Curious to know what actually transpires at an ‘unofficial’ freshers party, I coaxed a friend of mine to arrange an entry pass for me to one such do, being publicised over Facebook. The dimly-lit setting at a posh club in the city greeted me as I made my way inside, going through stringent security at the gate.
Inside, hoards of excited freshers filled every inch of the club, and the maximum action seemed to be on the dance floor, which was well-lit and where students were busy showcasing their dance skills. The only other place, that was as crowded, was the bar where barely 18-year-olds queued up for hard drinks with as much patience as they would have while submitting their admission forms.

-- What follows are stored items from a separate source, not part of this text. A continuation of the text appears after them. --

First-principles data

According to HSE06, the (100) tetragonal LaIrSn<sub>3</sub> surface in #107 (11.9 Å film) has a calculated band gap of 0.00 eV.
At the vdW-DF level, the (100) surface of Ir3Zn in I4/mmm (7.6 Å film) shows a calculated band gap of 0.00 eV.
According to BEEF-vdW, the (100) tetragonal Ti<sub>2</sub>Co<sub>2</sub>Pd surface in #127 (13.5 Å film) has a calculated band gap of 0.00 eV.
At the HSE06 level, the (001) monoclinic PdAu<sub>2</sub>Sn<sub>2</sub> surface in #15 (6.6 Å film) shows a calculated band gap of 0.00 eV.
According to HSE06, the (100) tetragonal Na<sub>2</sub>CdSiSe<sub>4</sub> surface in #82 (6.7 Å film) has a calculated band gap of 2.94 eV.
At the HSE06+D3(BJ) level, a sheet of V2CS2 in P-3m1 (2 layers) shows a calculated band gap of 0.00 eV.
According to TPSSh, monoclinic Pb<sub>6</sub>S<sub>2</sub>Te<sub>3</sub>Se in #5 has a calculated band gap of 0.91 eV.
According to PBEsol, a (10-10)-cut slab of YAgSn (about 8 Å thick) has a calculated band gap of 0.00 eV.
According to SOGGA, V6CuAg3 in Amm2 has a calculated band gap of 0.00 eV.
According to HSE06, the (11-20) trigonal In<sub>2</sub>GeSTe<sub>2</sub> surface in #156 (4.1 Å film) has a calculated band gap of 1.20 eV.
At the LDA level, the (10-10) surface of Y3ZnGa2 in P-3m1 (8.6 Å film) shows a calculated band gap of 0.00 eV.
According to LDA (VWN), tetragonal Ir<sub>8</sub>Cu in #139 has a calculated band gap of 0.00 eV.
At the HSE06 level, the (10-10) hexagonal La<sub>3</sub>Pd<sub>2</sub>NiSn<sub>3</sub> surface in #189 (19.7 Å film) shows a calculated band gap of 0.00 eV.
At the HSE06@PBE level, Bi4Se3SCl4 in Pm shows a calculated band gap of 2.41 eV.
According to HSE06, the (110) surface of Ta3V2C5 in I4/mmm (6.5 Å film) has a calculated band gap of 0.00 eV.
At the HSE06 level, the (010) orthorhombic Cd<sub>3</sub>Se<sub>2</sub>Te surface in #43 (13.2 Å film) shows a calculated band gap of 1.95 eV.
According to HSE06, the (100) orthorhombic La<sub>2</sub>Al<sub>2</sub>Ge surface in #63 (6.1 Å film) has a calculated band gap of 0.00 eV.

Alcohol was being served in plastic glasses and for those who wanted a puff, an open area outside the club had been earmarked for this. The scene that I was witnessing was in sync with what I had been promised when I had called up an organiser before the party, to ask if alcohol would be available. “There will be unlimited booze and cigarettes,” he had said.
Though the legal age for drinking in Delhi is 25 years, the newbies seemed to be in the mood to live up to the adage, “Laws are meant to be broken.” Clearly, these parties are not just breaking the ice, they are also breaking some serious rules.
Two hours into the party, there was a sudden cop alert. Soon, I saw two cops at the venue. But almost magically, the setting had been fully changed by the time they entered. The lights were turned on and the plastic glasses were quickly hidden away. I am not sure what the management of the club told the cops, but a few minutes after the policemen departed, booze was freely flowing again.